Rosemary Palmeira was born in Oporto, where the river meets the sea and came to England when she was eight. She now lives near Beverley, East Yorkshire, near river and sea. She is a writer, artist, musician and psychotherapist and has worked many years with refugees and asylum seekers. She is married with three children and granddaughter. She loves music, travel, reading and swimming. She recently walked the Anna Purna trail in the Himalayas. She edited In the Gold of Flesh – Poems of Birth & Motherhood (Women’s Press), co-edited Rainbow Jesus, The People's Psalms and collaborated in Causeway with Deirdre McGarry (Arrowriver). She contributed to Small Candles (Amnesty International), edited Poems for Peace, completed Sea of Childhood, Oporto Memoir and recently published her single collection Blue Saxophone (Stairwell).
New Collection Description: Blue Saxophone reflects the best of thirty years' writing and encompasses lost childhood, longing, love, sickness, healing, spirituality, social conflict and travel. Her love of nature, art, music, social justice and sense of place comes out in many of the poems. She would describe her work as elemental, sensory and spiritual and seeks to mine the 'treasures of darkness'.
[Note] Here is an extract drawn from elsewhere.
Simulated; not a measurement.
{"series": "Capture at the levels of O_P–Zn_Ga in zinc-blende GaP", "what_changes": "the charge", "about": "These values are gathered from the members' own records, and the series may have further members that aren't given here. A pair of members is compared in the methods that have both. The methods disagree on it if two put it in opposite orders, each by more than any stated margin, and it's otherwise too close to tell if one is within that margin. Signs are counted likewise. A percentage is null where the mean size is within the margin. Agreement between methods doesn't show that they're right.", "quantities": [{"quantity": "the level above the valence band, in eV", "methods_and_checks": ["DFT, in supercells of 120 to 224 sites, with the screened hybrid HSE06, r²SCAN with 1/ε∞ of exact exchange (DD-r²SCAN), the middle-range hybrid HISS and plain r²SCAN. Each has its own band edges and its own curves, along the line between the two charges' minima. A small v is a vacancy. HSE06's levels passed their lab check, missing 55 measured ones, mostly in Si, Ge and GaN, by 0.13 eV on average (10% of the gap), while HISS's and r²SCAN's failed it. HSE06's differences within a host missed by 0.14 eV, nearly their own mean size, its only three in oxides were about 0.4 eV too shallow, and no gate oxide or silicon nitride was checked."], "members": [{"member": "(0/-1)", "note": "-1 is never the stable charge. Its own record has further notes.", "HSE06": 2.01, "DD-r²SCAN": 1.97, "HISS": 2.27, "r²SCAN": 1.66}, {"member": "(-1/-2)", "note": "-1 is never the stable charge. Its own record has further notes.", "HSE06": 1.91, "DD-r²SCAN": 1.94, "HISS": 2.21, "r²SCAN": 1.61}], "agreement": {"margin": 0.03, "all methods": {"on_each_member's_sign": {"agree": 2, "disagree": 0}, "on_each_pair's_order": {"agree": 0, "disagree": 0, "too_close_to_tell": 1}}, "DD-r²SCAN against HSE06": {"on_each_member's_sign": {"agree": 2, "disagree": 0}, "on_each_pair's_order": {"agree": 0, "disagree": 0, "too_close_to_tell": 1}, "mean_difference": -0.005, "mean_absolute_difference_as_percent_of_the_mean_size": 1.8, "mean_absolute_difference_in_changes_between_members_as_percent_of_their_mean_size": 70.0}, "HISS against HSE06": {"on_each_member's_sign": {"agree": 2, "disagree": 0}, "on_each_pair's_order": {"agree": 1, "disagree": 0}, "mean_difference": 0.28, "mean_absolute_difference_as_percent_of_the_mean_size": 14.3, "mean_absolute_difference_in_changes_between_members_as_percent_of_their_mean_size": 40.0}, "r²SCAN against HSE06": {"on_each_member's_sign": {"agree": 2, "disagree": 0}, "on_each_pair's_order": {"agree": 1, "disagree": 0}, "mean_difference": -0.325, "mean_absolute_difference_as_percent_of_the_mean_size": 16.6, "mean_absolute_difference_in_changes_between_members_as_percent_of_their_mean_size": 50.0}}}, {"quantity": "the mean of the two charges' relaxation energies, in eV", "methods_and_checks": ["DFT, in supercells of 120 to 224 sites, with the screened hybrid HSE06, r²SCAN with 1/ε∞ of exact exchange (DD-r²SCAN), the middle-range hybrid HISS and plain r²SCAN. Each has its own band edges and its own curves, along the line between the two charges' minima. A small v is a vacancy. These missed their lab check: 20 in HSE06, mostly in GaN, were too large by 0.17 eV on average (53% of their mean), as an offset and not a factor, though changes within a host were good to 28%."], "members": [{"member": "(0/-1)", "note": "-1 is never the stable charge. Its own record has further notes.", "HSE06": 0.42, "DD-r²SCAN": 0.46, "HISS": 0.53, "r²SCAN": 0.38}, {"member": "(-1/-2)", "note": "-1 is never the stable charge. Its own record has further notes.", "HSE06": 0.82, "DD-r²SCAN": 0.84, "HISS": 0.98, "r²SCAN": 0.74}], "agreement": {"margin": 0.03, "all methods": {"on_each_member's_sign": {"agree": 2, "disagree": 0}, "on_each_pair's_order": {"agree": 1, "disagree": 0}}, "DD-r²SCAN against HSE06": {"on_each_member's_sign": {"agree": 2, "disagree": 0}, "on_each_pair's_order": {"agree": 1, "disagree": 0}, "mean_difference": 0.03, "mean_absolute_difference_as_percent_of_the_mean_size": 4.8, "mean_absolute_difference_in_changes_between_members_as_percent_of_their_mean_size": 5.0}, "HISS against HSE06": {"on_each_member's_sign": {"agree": 2, "disagree": 0}, "on_each_pair's_order": {"agree": 1, "disagree": 0}, "mean_difference": 0.135, "mean_absolute_difference_as_percent_of_the_mean_size": 21.8, "mean_absolute_difference_in_changes_between_members_as_percent_of_their_mean_size": 12.5}, "r²SCAN against HSE06": {"on_each_member's_sign": {"agree": 2, "disagree": 0}, "on_each_pair's_order": {"agree": 1, "disagree": 0}, "mean_difference": -0.06, "mean_absolute_difference_as_percent_of_the_mean_size": 9.7, "mean_absolute_difference_in_changes_between_members_as_percent_of_their_mean_size": 10.0}}}, {"quantity": "the classical barrier to capturing an electron, in eV, where the level is in the gap and the curves give one under 2.5", "methods_and_checks": ["DFT, in supercells of 120 to 224 sites, with the screened hybrid HSE06, r²SCAN with 1/ε∞ of exact exchange (DD-r²SCAN), the middle-range hybrid HISS and plain r²SCAN. Each has its own band edges and its own curves, along the line between the two charges' minima. A small v is a vacancy. These missed their lab check: half of 16 in HSE06 were 0.12 to 2.3 eV where the measured activation energy is under 0.09, so a high one doesn't show that the real capture is slow."], "members": [{"member": "(0/-1)", "note": "-1 is never the stable charge. Its own record has further notes.", "HSE06": 0.14, "HISS": 0.01, "r²SCAN": 0.08}, {"member": "(-1/-2)", "note": "-1 is never the stable charge. Its own record has further notes.", "HSE06": 0.03, "DD-r²SCAN": 0.01, "HISS": 0.11, "r²SCAN": 0.09}], "agreement": {"margin": 0.03, "all methods": {"on_each_member's_sign": {"agree": 0, "disagree": 0, "too_close_to_tell": 2}, "on_each_pair's_order": {"agree": 0, "disagree": 1}}, "HISS against HSE06": {"on_each_member's_sign": {"agree": 0, "disagree": 0, "too_close_to_tell": 2}, "on_each_pair's_order": {"agree": 0, "disagree": 1}, "mean_difference": -0.025, "mean_absolute_difference_as_percent_of_the_mean_size": 123.5, "mean_absolute_difference_in_changes_between_members_as_percent_of_their_mean_size": 190.9}, "r²SCAN against HSE06": {"on_each_member's_sign": {"agree": 1, "disagree": 0, "too_close_to_tell": 1}, "on_each_pair's_order": {"agree": 0, "disagree": 0, "too_close_to_tell": 1}, "mean_difference": 0.0, "mean_absolute_difference_as_percent_of_the_mean_size": 70.6, "mean_absolute_difference_in_changes_between_members_as_percent_of_their_mean_size": 109.1}}}]}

Nigel Pantling’s poetry draws heavily on his experience as a soldier in the Seventies, a Home Office civil servant during the Thatcher years, and since then as an investment banker and a strategic adviser to chief executives. His poems have appeared in The North, Rialto, Magma, and Smiths Knoll. Nigel’s two pamphlets, Belfast Finds Log and Hip Hind Hook (both about soldiering) were published by Shoestring Press in 2014 and Smith|Doorstop in 2018. Two full collections, Kingdom Power Glory (2016) and It’s Not Personal (2020) were also published by Smith|Doorstop. He is currently finishing a pamphlet which was short-listed for the Alastair Reid Pamphlet Prize in October 2021. He is poet-in-residence at the Chartered Institute for Securities and Investment.